■ What to do: In the passage on checking word forms, list each named part of speech that is given its own average number of unique word forms per lemma, along with that average.

Among the form candidates, nearly all (99.2%) only appeared with a single headword.
This means that the task was not as much about checking the form-lemma relationship,
rather than about checking the correctness and acceptability of the form itself (the used
tagger is permissive and accepts even some archaic and corrupted word forms). All seven
annotators available at the time were made to work on this task. The work was divided
into 43 batches.
The observed ratio of reported incorrect forms was 21.6%. In almost four out of five such
cases (79.4%), the rejected form candidates started with a capital letter – and, for lemmas
which start with a small letter themselves, such word forms differing in letter case are
highly unlikely in Ukrainian. In fact, 77.4% of all capitalized word forms ended up marked
incorrect.
Annotators spent 1269 hours checking the word forms, which means that they took on
average 107 seconds per headword, or 8 seconds per word form. The fastest annotator
needed only 2.5 seconds per word form (or 35 seconds per headword), while the slowest
required 22 seconds per word form (or 328 seconds per headword). Explanation of these
inter-annotator differences must be looked for in the same factors as mentioned with the
Headwords task.
We did not make any automatic judgments on the correctness of words forms, but we
benefited from the large corpus to extract a rather satisfying list of them – both in terms
of precision (we have shown above that majority of the presented candidates were correct)
and recall (although we did not attempted to quantify it, as we explicitly did not aim at
acquiring a “full” word form list, whatever it should mean). The average number of unique
word forms per lemma was 18.0 for verbs, 13.1 for adjectives, 9.4 for pronouns, 7.3 for
nouns, 5.4 for numerals, and below 1.3 for other parts of speech (uninflected). Depending
on details of the used processing pipeline, orthographic or phonetically motivated variants
of words may have been represented either as “inflected forms” or as separate headwords.

■ Data for review:
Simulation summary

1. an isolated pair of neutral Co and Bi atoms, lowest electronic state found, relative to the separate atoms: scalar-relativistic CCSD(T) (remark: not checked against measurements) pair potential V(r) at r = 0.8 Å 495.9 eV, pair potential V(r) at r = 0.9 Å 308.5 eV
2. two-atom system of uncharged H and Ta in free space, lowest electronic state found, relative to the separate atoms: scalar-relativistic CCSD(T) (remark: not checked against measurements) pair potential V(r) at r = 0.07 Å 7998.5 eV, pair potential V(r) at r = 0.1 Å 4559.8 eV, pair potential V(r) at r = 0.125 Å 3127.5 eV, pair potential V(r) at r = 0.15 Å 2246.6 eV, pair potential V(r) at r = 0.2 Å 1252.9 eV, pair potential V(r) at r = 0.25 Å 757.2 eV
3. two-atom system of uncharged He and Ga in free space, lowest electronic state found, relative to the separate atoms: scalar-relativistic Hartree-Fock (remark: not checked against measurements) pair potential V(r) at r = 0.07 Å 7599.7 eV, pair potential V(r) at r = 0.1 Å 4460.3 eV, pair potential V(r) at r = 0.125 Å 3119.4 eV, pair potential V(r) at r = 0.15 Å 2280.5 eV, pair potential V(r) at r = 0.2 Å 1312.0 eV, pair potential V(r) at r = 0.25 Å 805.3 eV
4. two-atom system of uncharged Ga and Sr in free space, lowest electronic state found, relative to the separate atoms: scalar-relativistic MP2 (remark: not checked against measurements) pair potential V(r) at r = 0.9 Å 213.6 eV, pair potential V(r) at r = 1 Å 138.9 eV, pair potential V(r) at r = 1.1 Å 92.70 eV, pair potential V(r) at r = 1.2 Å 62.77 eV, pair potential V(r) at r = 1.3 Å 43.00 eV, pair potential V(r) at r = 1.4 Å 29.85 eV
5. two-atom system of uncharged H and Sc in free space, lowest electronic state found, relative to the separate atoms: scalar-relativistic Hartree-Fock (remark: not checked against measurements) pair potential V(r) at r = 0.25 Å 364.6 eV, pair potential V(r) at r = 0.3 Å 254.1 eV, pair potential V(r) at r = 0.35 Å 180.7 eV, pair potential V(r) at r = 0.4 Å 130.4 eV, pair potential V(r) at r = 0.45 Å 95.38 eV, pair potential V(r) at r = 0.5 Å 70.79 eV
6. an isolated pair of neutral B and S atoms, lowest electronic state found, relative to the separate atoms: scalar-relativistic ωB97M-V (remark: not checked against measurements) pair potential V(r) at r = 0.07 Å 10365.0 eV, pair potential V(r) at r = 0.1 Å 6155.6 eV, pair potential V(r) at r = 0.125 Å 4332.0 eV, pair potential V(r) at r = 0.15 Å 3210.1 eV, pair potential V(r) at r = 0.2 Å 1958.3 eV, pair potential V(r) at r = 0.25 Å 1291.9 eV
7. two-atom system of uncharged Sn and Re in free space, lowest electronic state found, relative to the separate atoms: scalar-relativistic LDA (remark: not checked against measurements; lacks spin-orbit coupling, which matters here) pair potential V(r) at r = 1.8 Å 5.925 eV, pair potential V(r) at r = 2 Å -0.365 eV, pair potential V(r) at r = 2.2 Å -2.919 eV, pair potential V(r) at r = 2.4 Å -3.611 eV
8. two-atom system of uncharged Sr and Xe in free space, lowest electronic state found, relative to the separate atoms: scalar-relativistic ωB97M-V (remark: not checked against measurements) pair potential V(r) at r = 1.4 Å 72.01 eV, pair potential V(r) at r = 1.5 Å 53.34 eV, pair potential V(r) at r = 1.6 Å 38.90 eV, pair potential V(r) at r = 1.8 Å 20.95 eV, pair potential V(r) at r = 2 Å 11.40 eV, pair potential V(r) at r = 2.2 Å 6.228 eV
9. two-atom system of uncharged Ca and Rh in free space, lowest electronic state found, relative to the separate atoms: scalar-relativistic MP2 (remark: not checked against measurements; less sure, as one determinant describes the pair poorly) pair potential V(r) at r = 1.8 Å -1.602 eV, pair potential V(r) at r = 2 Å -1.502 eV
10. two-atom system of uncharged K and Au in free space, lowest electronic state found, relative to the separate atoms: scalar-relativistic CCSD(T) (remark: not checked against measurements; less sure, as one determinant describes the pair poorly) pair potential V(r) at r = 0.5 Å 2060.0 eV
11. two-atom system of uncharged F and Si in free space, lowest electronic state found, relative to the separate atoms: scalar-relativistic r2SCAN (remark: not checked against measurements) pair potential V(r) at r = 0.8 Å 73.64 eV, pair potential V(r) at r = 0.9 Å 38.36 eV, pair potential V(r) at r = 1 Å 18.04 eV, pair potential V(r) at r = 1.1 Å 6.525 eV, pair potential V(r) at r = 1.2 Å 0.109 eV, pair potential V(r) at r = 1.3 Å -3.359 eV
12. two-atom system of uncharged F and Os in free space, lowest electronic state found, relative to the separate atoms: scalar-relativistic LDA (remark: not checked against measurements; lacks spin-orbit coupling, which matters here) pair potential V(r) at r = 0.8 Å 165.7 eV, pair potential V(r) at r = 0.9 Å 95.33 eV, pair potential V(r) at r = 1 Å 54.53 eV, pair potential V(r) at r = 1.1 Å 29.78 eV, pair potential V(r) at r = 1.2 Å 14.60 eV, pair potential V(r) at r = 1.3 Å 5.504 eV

* * *

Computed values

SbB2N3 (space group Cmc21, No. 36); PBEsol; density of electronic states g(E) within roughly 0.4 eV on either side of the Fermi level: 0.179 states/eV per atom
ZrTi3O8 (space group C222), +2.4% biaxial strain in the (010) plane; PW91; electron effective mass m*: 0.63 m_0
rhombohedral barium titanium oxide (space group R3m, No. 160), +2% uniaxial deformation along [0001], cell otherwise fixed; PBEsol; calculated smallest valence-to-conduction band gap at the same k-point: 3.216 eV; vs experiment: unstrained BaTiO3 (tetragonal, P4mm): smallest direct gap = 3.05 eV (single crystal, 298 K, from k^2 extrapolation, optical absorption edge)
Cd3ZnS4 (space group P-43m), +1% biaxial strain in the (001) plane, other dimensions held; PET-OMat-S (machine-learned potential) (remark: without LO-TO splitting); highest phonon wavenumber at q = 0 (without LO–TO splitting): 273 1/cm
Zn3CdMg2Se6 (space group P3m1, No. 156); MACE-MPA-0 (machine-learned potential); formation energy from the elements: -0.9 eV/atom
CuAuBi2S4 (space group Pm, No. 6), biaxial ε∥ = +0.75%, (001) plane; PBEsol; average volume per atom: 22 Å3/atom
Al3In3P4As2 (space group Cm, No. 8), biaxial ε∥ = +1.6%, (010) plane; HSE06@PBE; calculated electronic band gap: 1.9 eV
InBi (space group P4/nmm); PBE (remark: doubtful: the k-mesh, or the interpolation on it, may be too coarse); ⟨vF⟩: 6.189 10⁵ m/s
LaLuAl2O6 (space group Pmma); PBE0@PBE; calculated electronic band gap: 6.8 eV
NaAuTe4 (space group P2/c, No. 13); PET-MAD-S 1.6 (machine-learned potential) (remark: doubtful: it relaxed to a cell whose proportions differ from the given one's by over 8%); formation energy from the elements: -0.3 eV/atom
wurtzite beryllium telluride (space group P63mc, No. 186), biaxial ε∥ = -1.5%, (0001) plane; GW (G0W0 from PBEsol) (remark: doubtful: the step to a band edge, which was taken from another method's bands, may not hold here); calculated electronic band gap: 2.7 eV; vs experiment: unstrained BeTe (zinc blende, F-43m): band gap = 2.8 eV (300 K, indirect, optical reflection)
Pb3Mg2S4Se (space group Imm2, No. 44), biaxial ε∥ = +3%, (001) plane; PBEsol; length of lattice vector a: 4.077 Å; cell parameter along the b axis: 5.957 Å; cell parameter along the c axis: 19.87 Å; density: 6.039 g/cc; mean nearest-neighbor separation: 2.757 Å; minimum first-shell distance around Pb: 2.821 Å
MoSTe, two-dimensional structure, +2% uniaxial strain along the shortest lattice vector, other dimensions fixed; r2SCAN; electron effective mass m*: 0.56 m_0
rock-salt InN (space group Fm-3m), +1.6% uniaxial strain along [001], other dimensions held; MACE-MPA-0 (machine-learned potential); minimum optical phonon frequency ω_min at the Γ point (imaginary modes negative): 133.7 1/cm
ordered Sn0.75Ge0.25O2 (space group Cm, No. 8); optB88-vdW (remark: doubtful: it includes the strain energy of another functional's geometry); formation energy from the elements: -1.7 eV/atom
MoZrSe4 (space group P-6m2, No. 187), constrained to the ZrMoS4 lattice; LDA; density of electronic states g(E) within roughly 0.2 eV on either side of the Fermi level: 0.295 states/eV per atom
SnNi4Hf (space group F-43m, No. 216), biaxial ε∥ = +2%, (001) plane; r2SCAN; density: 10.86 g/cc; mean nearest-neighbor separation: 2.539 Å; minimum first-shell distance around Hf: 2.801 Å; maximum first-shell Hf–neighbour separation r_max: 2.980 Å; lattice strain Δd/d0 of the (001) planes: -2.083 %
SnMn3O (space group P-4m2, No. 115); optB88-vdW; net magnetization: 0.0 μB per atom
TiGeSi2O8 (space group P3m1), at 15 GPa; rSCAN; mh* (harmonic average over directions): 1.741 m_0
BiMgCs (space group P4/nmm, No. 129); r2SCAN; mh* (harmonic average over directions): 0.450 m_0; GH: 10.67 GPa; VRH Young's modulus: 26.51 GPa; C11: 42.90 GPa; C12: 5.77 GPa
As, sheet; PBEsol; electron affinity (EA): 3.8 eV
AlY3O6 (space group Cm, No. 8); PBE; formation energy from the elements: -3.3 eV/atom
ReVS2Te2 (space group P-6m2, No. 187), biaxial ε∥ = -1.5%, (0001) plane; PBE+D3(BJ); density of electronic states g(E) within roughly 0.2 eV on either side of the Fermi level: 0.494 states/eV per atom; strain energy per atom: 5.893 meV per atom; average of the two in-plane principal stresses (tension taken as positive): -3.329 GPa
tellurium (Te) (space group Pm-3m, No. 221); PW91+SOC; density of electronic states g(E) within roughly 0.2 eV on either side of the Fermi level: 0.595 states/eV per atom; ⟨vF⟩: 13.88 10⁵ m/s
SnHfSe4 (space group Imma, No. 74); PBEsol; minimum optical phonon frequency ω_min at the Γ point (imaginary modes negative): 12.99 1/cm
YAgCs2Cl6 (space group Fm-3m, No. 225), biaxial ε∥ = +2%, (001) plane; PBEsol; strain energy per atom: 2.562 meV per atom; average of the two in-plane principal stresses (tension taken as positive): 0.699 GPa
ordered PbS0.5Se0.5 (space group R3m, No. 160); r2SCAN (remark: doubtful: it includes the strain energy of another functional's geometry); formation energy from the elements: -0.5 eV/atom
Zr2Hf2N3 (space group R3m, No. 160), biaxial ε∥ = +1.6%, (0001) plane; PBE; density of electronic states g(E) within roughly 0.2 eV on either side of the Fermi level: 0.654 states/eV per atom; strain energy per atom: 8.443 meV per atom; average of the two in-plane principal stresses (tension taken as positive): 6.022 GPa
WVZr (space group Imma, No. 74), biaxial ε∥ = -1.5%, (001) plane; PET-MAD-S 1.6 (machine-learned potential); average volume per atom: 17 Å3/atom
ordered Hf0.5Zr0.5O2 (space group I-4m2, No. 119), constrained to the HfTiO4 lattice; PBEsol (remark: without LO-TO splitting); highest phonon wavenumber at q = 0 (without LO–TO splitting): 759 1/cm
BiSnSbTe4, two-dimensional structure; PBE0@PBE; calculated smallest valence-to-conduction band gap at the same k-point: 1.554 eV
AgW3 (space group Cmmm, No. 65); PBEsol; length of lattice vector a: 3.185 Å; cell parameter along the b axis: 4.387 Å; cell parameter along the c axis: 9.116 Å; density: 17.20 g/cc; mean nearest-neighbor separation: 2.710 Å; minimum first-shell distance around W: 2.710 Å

...

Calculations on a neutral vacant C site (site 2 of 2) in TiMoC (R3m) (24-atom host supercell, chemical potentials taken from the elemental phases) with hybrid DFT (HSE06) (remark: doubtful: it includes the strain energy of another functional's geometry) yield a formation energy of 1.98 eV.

■ Solution:
Verbs: 18.0
Adjectives: 13.1
Pronouns: 9.4
Nouns: 7.3
Numerals: 5.4